Your goal is to remove any element that's in more than one set from all the sets. Since you are only removing elements, you don't need to clone any strings, and you can perform all operations in place. If your sets are called a, b and c, you can use this code:

a.retain(|x| b.remove(x) | c.remove(x));
b.retain(|x| c.remove(x));

This will first remove any element in the intersections between a and b as well as a and c, respectively, from both sets, and then all elements in the intersection between b and c. Overall, this should be much faster than the approaches discussed in the other answers (though I didn't do any benchmarks).

Note that it's important that the first line uses the non-shortcircuiting | operator rather than ||. The last operand, c.remove(x), obviously has a side effect, so we can't skip it. Otherwise, elements that are in all three sets would not be removed from c.

Answer 2

Collect directly into HashSet instead of Vec using impl FromIterator for HashSet.

That is:

let action_plus: HashSet<_> = action_minus.union(&action_new_line).collect();

As Chayim said in the comments you could also use | (BitOr) operator, since HashSet implements it and as the docs say it:

Returns the union of self and rhs as a new HashSet<T, S>

If you look at it's implementation you can see, that it does basically the same as the code above (although it clones items from those sets):

impl<T, S> BitOr<&HashSet<T, S>> for &HashSet<T, S>
where
    T: Eq + Hash + Clone,
    S: BuildHasher + Default,
{
    type Output = HashSet<T, S>;

    fn bitor(self, rhs: &HashSet<T, S>) -> HashSet<T, S> {
        self.union(rhs).cloned().collect()
    }
}

HasSet also implements BitAnd (&) operator for creating an intersection, Sub (-) for creating a set difference and BitXor (^) for creating a symmetric difference.

You can use those convenience operators, however they can be off-putting when one does not expect them, so use them carefully.

Answer 3

You can collect directly into a HashSet.

let a = get_random_set();
let b = get_random_set();
let c = get_random_set();
let a_minus_b_minus_c = a
    .difference(&b)
    .cloned()
    .collect::<HashSet<_>>()
    .difference(&c)
    .cloned()
    .collect::<HashSet<_>>();

cloned is necessary to convert the output from HashSet<&String> to HashSet<String>, since difference requires sets of the same type. You don't need the last cloned if you're okay with a_minus_b_minus_c being HashSet<&String>.
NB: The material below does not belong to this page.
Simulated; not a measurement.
{"material": "amorphous SiO₂/largely crystalline HfO₂ with an oxide layer of 50% Ba and 50% La, at 3.6×10¹⁴ cations/cm²", "family": "thinner and thicker dipole layers between amorphous silica and largely crystalline hafnia", "design": {"dopant": "La", "codopant": "Ba", "share": 50, "cations": 4}, "added_cations_1e14_per_cm2": {"Ba": 1.81, "La": 1.81}, "method": "Learned potentials made this structure. NEP89 quenched the two films, and PET-MAD relaxed them, and then, with every mass set to 25 u, melted the middle of the stack at 5000 K, held it at 3200 K for 4.5 ps, cooled it to 1400 K in 9 ps and then to 100 K, and relaxed it. r²SCAN at 500 eV (PAW, Γ point, dipole correction) then relaxed it for up to 12 steps, towards 0.12 eV/Å. Atoms tagged 0 stayed where the potentials put them, and those tagged 2 moved as one body. The undoped stacks' and crystalline oxides' values were calculated beforehand in the DFT code, with the same PAW files. A threshold shift is the vacuum step of a blank, which is the same stack with a layer of HfO₂, less this stack's. The blank's layer has as many cations as this one. What HSE06 adds to the blank is taken from a blank with eight. No cell was tested for whether bonds still join the silica to the hafnia.", "check_against_measurements": "At this dose the method failed its check. With La, Al and Y, mean shifts from the blank were 0.165 V off, where predicting no shift gives 0.166, though the three came out in the measured order. From the stack with no layer, which wasn't the check's zero, they were 0.05 V off. The measured values were interpolated or scaled from other doses, and the other elements and quantities are unchecked at this one. No measured shift was compared for Ba. Measured with La alone, in other stacks: −55 mV for each 10¹⁴/cm² (Suarez-Segovia et al., IEEE Electron Device Letters), and −0.35 V from a cap of unknown dose (Sato et al., VLSI Symposium 2008).", "limits": "There is no silicon channel, gate metal or fixed charge, and the layer was put at the interface by hand. The potentials have no explicit long-range electrostatics. PET-MAD's energies favour large dipoles more than r²SCAN's do, so it probably exaggerates differences between layers. The slab's free faces can set its gap. The melt's height is fixed by an assumed volume for each oxide, which the added thickness mostly repeats.", "note": "This is one small glass. Its step scatters from glass to glass by 0.6 to 1.2 V, depending on the layer, so only the mean of many is a prediction. A state's shares are as the DFT code divides it among the atoms, and another division would give other shares.", "zero_of_the_shifts": "The blank only adds HfO₂ to HfO₂, which should shift nothing, yet its vacuum step lies 0.21 ± 0.05 V from that of the stack with no layer, for an unknown cause. So the zero of these shifts is unsure by about that much, and those from the blank were mostly more negative than the measured ones.", "threshold_shift_of_all_cells_V": {"mean": -0.642, "standard_error": 0.069, "cells": 128, "mean_from_the_stack_with_no_layer": -0.429}, "r2SCAN": {"vacuum_step_hafnia_less_silica_eV": -1.852, "slab_gap_eV": 3.558, "highest_filled_state_shares": {"Si": 0.04, "O": 0.94, "Hf": 0.0, "Ba": 0.0, "La": 0.02}, "lowest_empty_state_shares": {"Si": 0.0, "O": 0.39, "Hf": 0.61, "Ba": 0.0, "La": 0.0}, "threshold_shift_V": 0.027, "largest_force_left_eV_per_angstrom": 0.089, "dopants": {"Ba": {"effective_coordination_number": 6.23, "oxygen_bond_angstrom": 2.723, "share_of_its_oxygens_on_Si": 0.42, "share_of_its_oxygens_on_Hf": 0.67}, "La": {"effective_coordination_number": 5.13, "oxygen_bond_angstrom": 2.391, "share_of_its_oxygens_on_Si": 0.56, "share_of_its_oxygens_on_Hf": 0.44}}, "Si_O_Si_bridges": 44, "oxygens_on_one_Si": 8, "O_O_bonds": 0}, "structure_from_the_learned_potentials": {"cell_angstrom": [10.5, 10.5, 28.0], "elements": "Si O Si O O O O O O Si O O Si O O O Si O O O Si O O O Si O O O O O Si O Si Si Si Si Si Si O O O O O Si Si O O O Si O O Si O Si Si O O Si O Si O O O O Si O O O O O Si O O Hf O O O O O O O O Hf Hf O Hf O O Hf O O O O O O O O O Hf Hf Hf Hf Hf Hf Hf O Hf O O O O O Hf Hf Hf Hf O O O Hf O O O Hf O O O Hf O O O O O Hf Hf O O O O Hf O Hf O O O O Ba O O La Ba O La", "tags": "001010011000010001111111000001010000111000110110110101100110010001101110211221221112112121212112221212111221111211212211222211222212122112121221111111111", "positions_angstrom": [[4.132, 8.754, 5.906], [2.688, 8.373, 5.204], [1.723, 0.055, 14.336], [7.721, 10.191, 6.267], [8.01, 1.721, 12.572], [3.812, 10.216, 6.514], [1.936, 1.716, 6.024], [3.91, 3.02, 10.134], [4.747, 8.903, 11.978], [5.612, 3.394, 6.618], [0.353, 2.418, 8.114], [10.269, 0.332, 6.62], [8.254, 7.881, 8.441], [8.959, 2.925, 10.274], [8.756, 3.938, 7.876], [3.432, 5.638, 8.324], [9.342, 2.672, 8.707], [1.538, 2.001, 10.818], [2.565, 7.439, 12.11], [6.415, 2.302, 10.458], [4.038, 7.563, 11.398], [5.97, 4.9, 10.18], [10.19, 3.077, 12.769], [1.443, 6.356, 10.012], [0.407, 1.832, 6.576], [3.043, 1.366, 8.293], [9.001, 9.326, 8.424], [4.945, 4.82, 6.194], [0.233, 7.231, 5.525], [8.264, 8.976, 12.188], [9.237, 6.753, 5.964], [3.694, 7.673, 9.818], [8.638, 3.799, 6.249], [2.546, 6.866, 8.949], [3.883, 5.871, 6.769], [1.753, 7.31, 6.051], [1.207, 6.616, 11.614], [7.718, 2.681, 11.354], [3.561, 0.45, 10.837], [9.83, 2.774, 5.748], [2.514, 5.866, 5.874], [5.71, 3.415, 8.222], [2.205, 2.996, 13.192], [1.976, 4.544, 13.779], [7.04, 8.724, 6.048], [5.239, 0.8, 12.959], [1.246, 9.266, 15.236], [8.46, 1.379, 8.229], [5.445, 3.4, 9.774], [0.768, 0.723, 13.176], [4.424, 7.41, 6.794], [8.645, 7.612, 11.515], [5.634, 8.903, 5.244], [6.469, 5.474, 11.608], [0.971, 2.199, 12.418], [9.16, 6.843, 7.587], [8.917, 5.226, 5.536], [2.943, 1.702, 9.972], [8.162, 7.424, 9.953], [3.354, 1.25, 6.725], [6.888, 8.104, 7.569], [1.242, 5.329, 12.543], [7.098, 3.296, 5.952], [4.581, 2.198, 6.213], [8.854, 0.055, 7.379], [3.028, 10.098, 13.463], [7.692, 6.402, 12.117], [1.863, 7.658, 7.671], [10.245, 7.303, 11.715], [5.09, 6.382, 11.946], [4.113, 10.41, 12.28], [8.114, 7.74, 5.301], [9.203, 1.535, 22.742], [7.06, 1.562, 17.194], [7.18, 1.703, 15.227], [6.394, 1.533, 22.792], [9.204, 5.038, 22.74], [8.114, 8.517, 19.158], [1.464, 3.284, 20.98], [3.959, 8.534, 22.743], [5.723, 3.121, 17.455], [0.136, 5.064, 18.779], [1.564, 8.4, 17.066], [10.498, 10.282, 22.369], [5.583, 6.732, 17.044], [4.178, 3.514, 18.698], [3.954, 1.54, 22.738], [8.156, 10.234, 17.127], [7.831, 1.535, 21.269], [2.816, 5.084, 19.032], [3.995, 6.783, 20.783], [1.076, 4.729, 15.119], [9.21, 8.536, 22.742], [0.094, 8.722, 18.44], [3.477, 4.97, 14.129], [3.951, 5.038, 22.744], [6.393, 5.033, 22.793], [3.989, 3.291, 20.783], [6.83, 5.032, 17.3], [5.248, 6.784, 22.369], [6.84, 8.461, 17.287], [2.583, 5.036, 21.267], [9.533, 3.317, 18.636], [9.486, 6.79, 18.596], [4.19, 6.8, 18.599], [6.714, 3.285, 20.979], [0.001, 6.784, 22.364], [5.377, 5.13, 18.905], [8.139, 5.0, 19.091], [2.514, 10.225, 17.39], [8.093, 1.586, 19.097], [9.24, 3.283, 20.785], [1.463, 5.047, 17.12], [1.803, 1.713, 17.311], [7.831, 5.035, 21.268], [4.017, 10.148, 18.699], [9.243, 10.283, 20.785], [1.144, 5.035, 22.79], [6.719, 4.772, 15.316], [9.34, 10.263, 18.731], [1.144, 1.533, 22.796], [6.4, 8.536, 22.794], [6.717, 10.284, 20.977], [5.243, 3.285, 22.367], [2.063, 1.271, 15.378], [0.323, 6.752, 16.969], [6.719, 6.786, 20.982], [5.251, 10.283, 22.367], [1.467, 10.285, 20.98], [3.994, 10.281, 20.786], [8.307, 3.366, 17.049], [9.244, 6.786, 20.782], [5.455, 0.44, 17.602], [2.586, 8.536, 21.269], [2.58, 1.535, 21.27], [0.458, 3.243, 17.152], [8.086, 6.8, 17.175], [1.47, 6.786, 20.975], [0.178, 1.263, 18.537], [10.494, 3.283, 22.369], [2.896, 6.828, 16.941], [7.836, 8.535, 21.27], [1.15, 8.533, 22.792], [2.796, 8.399, 19.105], [3.105, 1.626, 19.063], [6.415, 8.89, 15.437], [4.757, 7.004, 14.671], [3.004, 3.402, 17.048], [5.319, 8.559, 18.699], [8.54, 3.492, 14.385], [4.582, 2.746, 14.731], [7.095, 4.045, 12.243], [7.244, 10.304, 13.694]]}, "structure_after_r2SCAN": {"cell_angstrom": [10.5, 10.5, 28.0], "elements": "Si O Si O O O O O O Si O O Si O O O Si O O O Si O O O Si O O O O O Si O Si Si Si Si Si Si O O O O O Si Si O O O Si O O Si O Si Si O O Si O Si O O O O Si O O O O O Si O O Hf O O O O O O O O Hf Hf O Hf O O Hf O O O O O O O O O Hf Hf Hf Hf Hf Hf Hf O Hf O O O O O Hf Hf Hf Hf O O O Hf O O O Hf O O O Hf O O O O O Hf Hf O O O O Hf O Hf O O O O Ba O O La Ba O La", "tags": "001010011000010001111111000001010000111000110110110101100110010001101110211221221112112121212112221212111221111211212211222211222212122112121221111111111", "positions_angstrom": [[4.132, 8.754, 5.906], [2.688, 8.373, 5.204], [1.852, 0.065, 14.194], [7.721, 10.191, 6.267], [8.144, 1.808, 12.506], [3.812, 10.216, 6.514], [1.936, 1.716, 6.024], [3.948, 3.049, 10.14], [4.822, 8.891, 11.888], [5.612, 3.394, 6.618], [0.353, 2.418, 8.114], [10.269, 0.332, 6.62], [8.254, 7.881, 8.441], [8.991, 2.986, 10.258], [8.756, 3.938, 7.876], [3.432, 5.638, 8.324], [9.342, 2.672, 8.707], [1.591, 1.99, 10.716], [2.577, 7.49, 12.066], [6.443, 2.327, 10.451], [4.047, 7.583, 11.339], [6.026, 4.926, 10.134], [10.386, 3.092, 12.705], [1.43, 6.367, 9.981], [0.407, 1.832, 6.576], [3.043, 1.366, 8.293], [9.001, 9.326, 8.424], [4.945, 4.82, 6.194], [0.233, 7.231, 5.525], [8.443, 9.008, 12.063], [9.237, 6.753, 5.964], [3.692, 7.706, 9.771], [8.638, 3.799, 6.249], [2.546, 6.866, 8.949], [3.883, 5.871, 6.769], [1.753, 7.31, 6.051], [1.26, 6.59, 11.584], [7.749, 2.742, 11.31], [3.666, 0.482, 10.8], [9.83, 2.774, 5.748], [2.514, 5.866, 5.874], [5.71, 3.415, 8.222], [2.411, 2.937, 13.053], [2.225, 4.496, 13.623], [7.04, 8.724, 6.048], [5.455, 0.767, 12.838], [1.367, 9.285, 15.088], [8.46, 1.379, 8.229], [5.474, 3.429, 9.767], [0.912, 0.677, 13.001], [4.424, 7.41, 6.794], [8.699, 7.579, 11.48], [5.634, 8.903, 5.244], [6.483, 5.514, 11.567], [1.125, 2.183, 12.315], [9.16, 6.843, 7.587], [8.917, 5.226, 5.536], [3.012, 1.714, 9.935], [8.187, 7.367, 9.937], [3.354, 1.25, 6.725], [6.888, 8.104, 7.569], [1.456, 5.251, 12.402], [7.098, 3.296, 5.952], [4.581, 2.198, 6.213], [8.854, 0.055, 7.379], [3.222, 10.144, 13.423], [7.658, 6.474, 12.137], [1.863, 7.658, 7.671], [10.257, 7.151, 11.758], [5.084, 6.386, 11.856], [4.272, 10.419, 12.203], [8.114, 7.74, 5.301], [9.511, 1.588, 22.524], [7.342, 1.616, 17.026], [7.441, 1.76, 15.086], [6.702, 1.586, 22.574], [9.512, 5.091, 22.522], [8.393, 8.56, 18.944], [1.772, 3.337, 20.762], [4.268, 8.587, 22.525], [6.022, 3.168, 17.301], [0.415, 5.127, 18.593], [1.836, 8.447, 16.89], [10.806, 10.335, 22.151], [5.862, 6.776, 16.862], [4.447, 3.554, 18.48], [4.262, 1.593, 22.52], [8.42, 10.273, 16.914], [8.14, 1.588, 21.051], [3.094, 5.13, 18.81], [4.304, 6.836, 20.565], [1.342, 4.741, 14.964], [9.518, 8.589, 22.524], [0.37, 8.766, 18.246], [3.729, 4.942, 13.935], [4.26, 5.091, 22.526], [6.701, 5.086, 22.575], [4.297, 3.344, 20.565], [7.086, 5.083, 17.122], [5.556, 6.837, 22.151], [7.116, 8.492, 17.085], [2.891, 5.088, 21.049], [9.819, 3.377, 18.436], [9.767, 6.84, 18.376], [4.47, 6.852, 18.388], [7.022, 3.338, 20.761], [0.309, 6.837, 22.146], [5.64, 5.18, 18.711], [8.422, 5.058, 18.886], [2.852, 10.261, 17.124], [8.396, 1.631, 18.897], [9.548, 3.336, 20.567], [1.75, 5.095, 16.938], [2.067, 1.75, 17.119], [8.139, 5.088, 21.05], [4.304, 10.204, 18.48], [9.551, 10.336, 20.567], [1.453, 5.088, 22.572], [6.923, 4.815, 15.161], [9.613, 10.302, 18.513], [1.452, 1.586, 22.578], [6.709, 8.589, 22.576], [7.026, 10.336, 20.759], [5.552, 3.338, 22.149], [2.1, 1.317, 15.206], [0.61, 6.792, 16.775], [7.027, 6.839, 20.764], [5.559, 10.336, 22.149], [1.776, 10.338, 20.762], [4.302, 10.334, 20.568], [8.598, 3.428, 16.853], [9.552, 6.839, 20.564], [5.734, 0.513, 17.416], [2.895, 8.589, 21.051], [2.888, 1.588, 21.052], [0.757, 3.3, 17.009], [8.373, 6.842, 16.948], [1.778, 6.839, 20.757], [0.459, 1.273, 18.31], [10.802, 3.336, 22.151], [3.176, 6.882, 16.727], [8.144, 8.588, 21.052], [1.459, 8.586, 22.574], [3.071, 8.451, 18.89], [3.383, 1.667, 18.862], [6.628, 8.904, 15.26], [4.908, 7.075, 14.527], [3.297, 3.423, 16.824], [5.594, 8.614, 18.487], [8.779, 3.58, 14.266], [4.892, 2.776, 14.528], [7.137, 4.094, 12.196], [7.494, 10.342, 13.586]]}, "run_times": ["melt and quench of 2 cells with the learned potential PET-MAD, 64 runs (153 atoms): 1,863 to 4,908 s each on 4 vCPUs (AMD EPYC, Intel Xeon).", "r²SCAN relaxation, 128 runs (153 atoms): 119 to 816 s each on 16 vCPUs (AMD EPYC, Intel Xeon).", "HSE06 single point, 4 runs (153 atoms): 329 to 444 s each on 16 vCPUs (AMD EPYC)."]}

However, it's easier to just use the subtraction operator. HashSet has an implementation of Sub that takes both operands by reference, so you need to add a reference each time.

let a_minus_b_minus_c = &(&a - &b) - &c;

There's also:

• BitAnd for intersection &a & &b
• BitOr for union &a | &b
• BitXor for symmetric difference &a ^ &b

Note that all these clone the values in the set and return a new set, so they're not optimally efficient. If you need more performance, you could do the operation manually by modifying the first set with retain (difference, intersection) or extend (union), or by manually making a new set that holds references.